Boeing announced late on Friday that company directors decided to separate the two jobs and elected one of their own, David L Calhoun, to serve as non-executive chairman.
Earlier on Friday a panel of international aviation regulators issued a report critical of Boeing and the Federal Aviation Administration over how the Max was approved to fly. The group said Boeing failed to adequately inform the FAA about changes to a flight control system that has been implicated in the accidents.
The board has full confidence in Dennis as CEO and believes this division of labour will enable maximum focus on running the business with the board playing an active oversight role, Calhoun said in a Boeing statement.
Muilenburg said in a statement that he supported splitting the CEO and chairman jobs.
The board had in April opposed a shareholder resolution to split the jobs amid criticism over Boeings response to the accidents. The measure was rejected by a 2-to-1 margin.
The Max was Boeings best-selling plane until being grounded worldwide in March after the crashes in Indonesia and Ethiopia.

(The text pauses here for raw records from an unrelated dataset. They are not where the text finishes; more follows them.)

ML-hybrid DFT (HSE06) gives the Mg_Li defect in antifluorite dilithium oxide (remark: further charges may be stable) a (+/0) defect level above the top of the valence band of 6.23 eV.

ML-r2SCAN+U gives GdAu3O6 (space group #148) a mean linear CTE at 300 K of 6.2 ×10⁻⁶ K⁻¹.

ML-DFT (r2SCAN) predicts that the neutral V_Sb defect in Al4In2Sb3N3 (space group #36) (Sb-rich) has a ΔEf of 1.82 eV.

ML-DFT (r2SCAN) predicts that SrAm2MgGe2H12Ir3 (space group Pm) has a shear modulus μ of 35.9 GPa.

ML-DFT (r2SCAN) gives Rh2Ir(001) (space group #62) an electron work function of 5.03 eV.

ML-r2SCAN+rVV10 with HSE06 band edges predicts that the N_Se defect in gallium sesquiselenide (space group #11) (remark: further charges may be stable) has a (0/−) defect level above the top of the valence band of 0.29 eV.

ML-DFT (r2SCAN) gives amorphous Sn45Si42W13 oxide (remark: a learned potential made the glass) an εs of 8.4.

ML-r2SCAN+rVV10 gives amorphous Al2O3–WO3–TiO2 (40.8 mol% Al2O3, 56.3 mol% WO3, 2.8 mol% TiO2) (remark: a learned potential made the glass) an energy of formation from the elements of -2.70 eV atom⁻¹.

ML-r2SCAN+rVV10 gives a hexagonal zirconium(0001)/orthorhombic beryllium silicon nitride (010) junction (remark: this method failed a lab check) a W_sep of 3.23 J m⁻².

ML-r2SCAN+rVV10 gives amorphous Ge30As6Sb34Te30 (at.%) (remark: a learned potential made the glass) an energy of formation from the elements of 0.10 eV atom⁻¹.

ML-r2SCAN with HSE06's shift predicts that amorphous Ge44In3Se53 (remark: a learned potential made the glass; this method failed a lab check) has a predicted E_Tauc of 0.95 eV.

ML-r2SCAN+rVV10 predicts that Rb3Li3Sb2 (space group #166) has a hole eff. mass of 1.51 mₑ.

ML-RPBE gives Mn4TaN5(105) (space group #71) an E_ads(C) from RPBE of 3.35 eV.

ML-r2SCAN+rVV10 gives V4InSb3O16 (space group #122) an E_f of -2.13 eV atom⁻¹.

ML-DFT (r2SCAN) gives Nb8Ni2PdSb4 (space group #121) a ħω_p of 2.09 eV.

ML-DFT (r2SCAN) gives Ca8(NH2)8ClF7 (space group #1) (remark: without LO-TO splitting) an ω_max(Γ) of 3620 1/cm.

ML-DD-RSH-CAM predicts that the V_Ba defect in Ba2WO2N2 (space group #14) (remark: further charges may be stable) has a (+/0) defect level above the top of the valence band of 1.19 eV.

ML-DFT (r2SCAN) predicts that Ho2CrO2S4 (space group #164) has a shear modulus μ of 28.6 GPa.

ML-hybrid DFT (HSE06) gives Na2LiPaS4 (space group #10) a predicted electronic band gap of 2.69 eV.

ML-DFT (r2SCAN) gives Sr2In2O2S3 (space group #146) a hole eff. mass of 1.48 mₑ.

ML-r2SCAN with HSE06's shift predicts that amorphous SiO2–SrO–Al2O3 (72 mol% SiO2, 20.4 mol% SrO, 7.5 mol% Al2O3) (remark: a learned potential made the glass; this method failed a lab check) has a predicted E_Tauc of 6.60 eV.

ML-DFT (r2SCAN) predicts that Ti10Al4Ir5Rh6 (space group P4/mmm) has an E_f of -0.95 eV atom⁻¹.

ML-r2SCAN+U on a learned potential's paths predicts that migration of the O vacancy in Nd2Mn2O7 (space group #227) (ion charge: -2, path: the easiest) has an Em of 0.87 eV.

ML-r2SCAN+rVV10 gives Zn3Hg6As18S23 (space group #15) an E_f of -0.25 eV atom⁻¹.

ML-DFT (r2SCAN) predicts that BaSr7H12Br4 (space group P1) has a shear modulus μ of 21.4 GPa.

ML-DFT (r2SCAN) predicts that MgScAl (space group #216) has a shear modulus μ of 40.1 GPa.

ML-DFT (r2SCAN) predicts that LiCaLaTeO6 (space group #7) has an electronic dielectric permittivity εel (r2SCAN meta-GGA) of 3.68.

ML-r2SCAN+rVV10 gives a C40 niobium digermanide (0001)/tetragonal SrCu2O2(100) junction (remark: this method failed a lab check) a W_sep of 1.64 J m⁻².

ML-r2SCAN with HSE06 band edges gives the PtSn/4H-SiC(000-1) contact (remark: this method failed a lab check) an electron barrier height of 1.18 eV.

ML-r2SCAN+rVV10 gives amorphous SrO–SiO2–Y2O3 (49.2 mol% SrO, 43.9 mol% SiO2, 7 mol% Y2O3) (remark: a learned potential made the glass) an energy of formation from the elements of -3.32 eV atom⁻¹.

ML-DFT (r2SCAN) predicts that amorphous Hf48Al44Si5La3 oxide (remark: a learned potential made the glass) has an εs of 14.0.

ML-HSE06 + SOC gives Ge/Si0.53125Ge0.46875 on GaAs(001) (remark: this method failed a lab check) a conduction band lineup (Si0.53125Ge0.46875 measured from Ge) of -0.30 eV.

Output of a DFT surrogate for real and hypothetical materials (not simulated directly)

Crystal & Space group & System & Functional & Remark & Result \\
\hline
Ni2FeF6 & P42/mnm & - & ML-r²SCAN+U and HSE06 & - & electronic permittivity 2.41 \\
RuAl (110) deposited on Sr-terminated SrSnO3 (010) (orthorhombic perovskite structure) & - & - & ML-r²SCAN+rVV10 & this method failed a lab check & work of separation 0.94 J/m² \\
AgNi2Se3 & P-3m1, #164 & neutral Ni vacancy, at the Ni-rich extreme & ML-r²SCAN+rVV10 & - & formation energy 1.45 eV \\
PbZrO3/KNbO3 heterostructure, strained to NaSbO3 (001) & - & - & an ML model of a dielectric-dependent hybrid + SOC & this method failed a lab check & hole barrier from the first layer into the second 1.13 eV \\
crystalline Hf3ZrC4 on top of a-SiO2 & - & - & ML-r2SCAN & a learned potential made the glass; this method failed a lab check & effective work function 4.38 eV \\
orthorhombic lead hafnate & Pbam, #55 & Nb on the Hf site & ML-r²SCAN with HSE06 band edges & further charges may be stable & transition level above valence band (0/-1) 3.37 eV \\
Pr5Pd2O8(SeO3)3F & P-1, #2 & P on the Pd site & ML-r²SCAN with HSE06 band edges & further charges may be stable; 4f levels left out & transition level above valence band (+1/0) 2.32 eV \\
PbZrO3 (011) on top of TbTe (100) & - & - & ML-r²SCAN+rVV10 & this method failed a lab check & work of separation 1.38 J/m² \\
Ti5Al2C3 (0001) on top of orthorhombic SrZrO3 (001) & - & - & ML-r²SCAN+rVV10 with HSE06 band edges & this method failed a lab check & electron barrier 0.49 eV \\
interface between BeAu and α-Ga2O3 (0001) & - & - & ML-r2SCAN & - & interface energy -2.81 J/m² \\
KNi(SCN)3 & P21/c, #14 & - & ML-HSE06 & - & estimated band gap 3.37 eV \\
CuO5N2H5I & I4/m & - & ML-r²SCAN+rVV10 & - & formation energy -0.57 eV/atom \\
Sn3Y2Te3Se2 & R3m, #160 & - & ML-r2SCAN & - & bulk modulus 32.6 GPa \\
TiRh4Mg2Al & P4/mmm & - & ML-r2SCAN & - & phonon-limited resistivity at 300 K 5.4 μΩ cm \\
LaVO3 & P21/c & O migration by the vacancy mechanism, charge: -2, path: the easiest & ML-r²SCAN+U on a learned potential's paths & - & migration barrier 0.54 eV \\
monolayer PbI2 on HfSiS & - & - & ML-r²SCAN+rVV10 with HSE06 band edges & this method failed a lab check & electron barrier 0.48 eV \\
Ti4P3 on diamond(001) & - & - & ML-r²SCAN with HSE06 band edges & this method failed a lab check & electron barrier 3.95 eV \\
Zr4SbC2Te & R-3m, #166 & - & ML-r2SCAN & - & plasma frequency 3.71 eV \\
AlNi3 (10-11) & R-3m, #166 & - & ML-r2SCAN & - & surface energy 2.36 J/m2 \\
NdMg2 (100) on top of LuN (100) & - & - & ML-r²SCAN+rVV10 & this method failed a lab check & work of separation 1.38 J/m² \\
Ge2As2S7 & Pba2, #32 & - & ML-r²SCAN, without spin-orbit coupling, averaged at 300 K, over all directions & - & mean hole mass 3.09 mₑ \\
Cmcm YGe(111) on R-3m BaTiF6(11-20) & - & - & ML-r²SCAN+rVV10 with HSE06 band edges & this method failed a lab check & electron barrier 0.47 eV \\
In2SbP & P-4m2 & In vacancy, in the growth that favours it most & ML-r²SCAN+rVV10 with HSE06 band edges & further charges may be stable & formation energy with Fermi level in mid gap 2.18 eV \\
MgMnSe2 & Pna21 & - & ML-r²SCAN+rVV10 & - & shear modulus 15.6 GPa \\
CuAu (101) deposited on MoN (10−11) (δ-MoN structure) & - & - & ML-r²SCAN+rVV10 & this method failed a lab check & work of separation 2.58 J/m² \\
two-layer CrSiTe3 & - & - & ML-r²SCAN+rVV10 & this method failed a lab check & work of separation 0.274 J/m² \\
NaLiB2N2H10 & P-4, #81 & - & ML-r²SCAN and r²SCAN+rVV10 & - & static dielectric constant 4.88 \\
a-Ge21Si4Te75 & - & - & ML-r²SCAN+D3 & a learned potential made the glass & formation energy 0.07 eV/atom \\
a-Ta28In25Si24Te23 & - & - & ML-r²SCAN with HSE06's shift & a learned potential made the glass; this method failed a lab check & estimated Tauc gap 1.43 eV \\
amorphous Si22Ga18Ge12S41Se7 & - & - & ML-r²SCAN+D3 & a learned potential made the glass & formation energy -0.37 eV/atom \\
Sr3MgRh3 (001) & Cmcm, #63 & - & ML-r2SCAN & - & surface energy 0.86 J/m2 \\
V2CoIrRh & P21, #4 & - & ML-r2SCAN & - & plasma frequency 2.51 eV \\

The company has set aside billions to compensate airlines affected.
The US justice department and Congress are investigating the company, which also faces many lawsuits from families of passengers who died.

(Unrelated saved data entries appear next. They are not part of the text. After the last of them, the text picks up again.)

* amorphous Nb0.6Y0.4O1.8N0.2 on Si: ML-r2SCAN with hybrid band edges (remark: a learned potential made the glass; this method failed a lab check) electron barrier height 0.37 eV
* Dy(IO3)3 (P21/c), Ca incorporated on the Dy sublattice: ML-DD-RSH-CAM (remark: further charges may be stable; 4f levels left out) ε(0/-1) − Ev 1.58 eV
* AgAlO2 (10-10) with a cubic BN (110) overlayer: ML-r2SCAN+rVV10 (remark: this method failed a lab check) work of separation 0.92 J m⁻²
* ScZn5Ge (P4/mmm): ML-DFT (r2SCAN) shear modulus G 39.4 GPa
* Si solute in Ni at 450 K: ML-DFT (r2SCAN) free energy change per solute atom on segregation from the bulk to grain boundaries -0.42 eV
* SmMn2O5 mullite: ML-DFT (r2SCAN) (remark: without LO-TO splitting) highest Γ-point phonon frequency 703 1/cm
* Na3PdGe2O9 (P-3m1): ML-r2SCAN+U (remark: without LO-TO splitting) highest Γ-point phonon frequency 758 1/cm
* a-SiO2-La2O3-CaO (molar ratio 73.1:19.8:7.2): ML-r2SCAN with HSE06's shift (remark: a learned potential made the glass; this method failed a lab check) predicted Eg (Tauc) 6.49 eV
* Ni2CuC (P63/mmc): ML-DFT (PBEsol) electrical resistivity at 300 K 13.9 uOhm cm
* Au (100) with a K2Pt (110) overlayer, fit 4: ML-r2SCAN+rVV10 (remark: this method failed a lab check) work of separation 1.61 J m⁻²
* TiNb3C2 (02-21) (R-3m): ML-DFT (r2SCAN) surface energy 2.49 J m⁻²
* Cs3KBi2O5 (0 0 1) (Cm): ML-DFT (r2SCAN) ionization potential (IP) 3.32 eV
* RuGa on amorphous ZrO2: ML-DFT (r2SCAN) (remark: a learned potential made the glass) unrelaxed work of adhesion 1.18 J m⁻²
* ZrC (1 0 0) (Fm-3m): ML-RPBE adsorption energy of atomic nitrogen at the GGA-RPBE level -0.10 eV
* SrMn3O(AsO4)3 (P21/m): ML-r2SCAN+U predicted VBM–CBM gap 1.00 eV
* Sc2SnSb (Cmcm): ML-DFT (r2SCAN) formation energy per atom -0.87 eV per atom
* KTaO3/BaZr0.75Ge0.25O3 on BiScO3(001): an ML model of a dielectric-dependent hybrid with spin–orbit coupling (remark: this method failed a lab check) conduction-band edge of BaZr0.75Ge0.25O3 above that of KTaO3 1.59 eV
* CdIn4As4S (R3m), interstitial H: an ML model of the study of a defect (r2SCAN+rVV10, against HSE06's band edges) (remark: further charges may be stable) ΔEf of the defect at midgap under optimal growth conditions for its formation 1.25 eV
* RbTaN2 (I-42d): ML-DFT (r2SCAN) r2SCAN electronic dielectric constant 5.20
* SiN2 (Pa-3), Al incorporated on the Si sublattice: an ML model of the study of a defect (r2SCAN, against HSE06's band edges) (remark: further charges may be stable) ΔEf of the defect at midgap under optimal growth conditions for its formation -1.21 eV
* La5Si2Sn2 (Cmce), (101) surface: an ML model of the study of adsorption in HSE06 (starting from r2SCAN's structures) O adsorption energy (HSE06) -2.81 eV
* CuHgH2IBr (C2): ML-r2SCAN+rVV10 conduction-band effective mass 0.81 m₀
* amorphous SiO2/HfO2 gate stack with 75% Ce–25% Gd oxide dipole layer: ML-DFT (r2SCAN) (remark: a learned potential made the glass; this method failed a lab check; the HfO2 is largely crystalline) change in threshold voltage -0.478 V
* SrSnO3–CaSnO3 heterointerface, (001) orientation, at the in-plane lattice constant of BiGaO3: an ML model of a dielectric-dependent hybrid with spin–orbit coupling (remark: this method failed a lab check) valence-band edge of SrSnO3 above that of CaSnO3 0.06 eV
* P63/mmc Zr2InN(0001) on F-43m TbNiSb(110): ML-r2SCAN+rVV10 with HSE06 band edges (remark: this method failed a lab check; 4f levels left out) electron barrier height 0.08 eV
* Cu3Ga7 (Im-3m), Ga_Cu–Cu_Ga double antisite, charge: 0: ML-DFT (r2SCAN) formation energy of a pair of neighbouring anti-site defects 0.86 eV
* Zr2Pd on SiGe (001): ML-r2SCAN with HSE06 band edges (remark: this method failed a lab check) electron barrier height 0.46 eV
* a-In2O3-SnO2-Al2O3-Ga2O3 (molar ratio 25:48.5:20.5:6.1): ML-r2SCAN+rVV10 (remark: a learned potential made the glass) per-atom formation energy -2.15 eV per atom
* Ba (110)/TiSi2 (111) (C54 type) stack: ML-r2SCAN+rVV10 (remark: this method failed a lab check) work of separation 1.76 J m⁻²
* Cs2AgYI6 (Fm-3m): ML-r2SCAN+rVV10 mh* 0.78 m₀
* amorphous SiO2/HfO2 gate stack with 50% La–50% Th oxide dipole layer: ML-DFT (r2SCAN) (remark: a learned potential made the glass; this method failed a lab check; the HfO2 is largely crystalline) change in threshold voltage -0.515 V
* Ba2AlPaO6 (Fm-3m): ML-hybrid DFT (HSE06) predicted VBM–CBM gap 5.12 eV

Muilenburg is scheduled to testify on 30 October before a House committee looking into the planes certification.
Boeing was initially optimistic that the Max could return to flight months ago but work to fix flight software took longer than expected. In June FAA test pilots discovered another problem in the planes computers, extending the grounding.
Muilenburg said recently that Boeing expected the plane to be back in service by early in the fourth quarter, but the company still hasnt formally submitted its fixes to regulators. US airlines dont expect the plane back until at least January and it could be longer in other countries.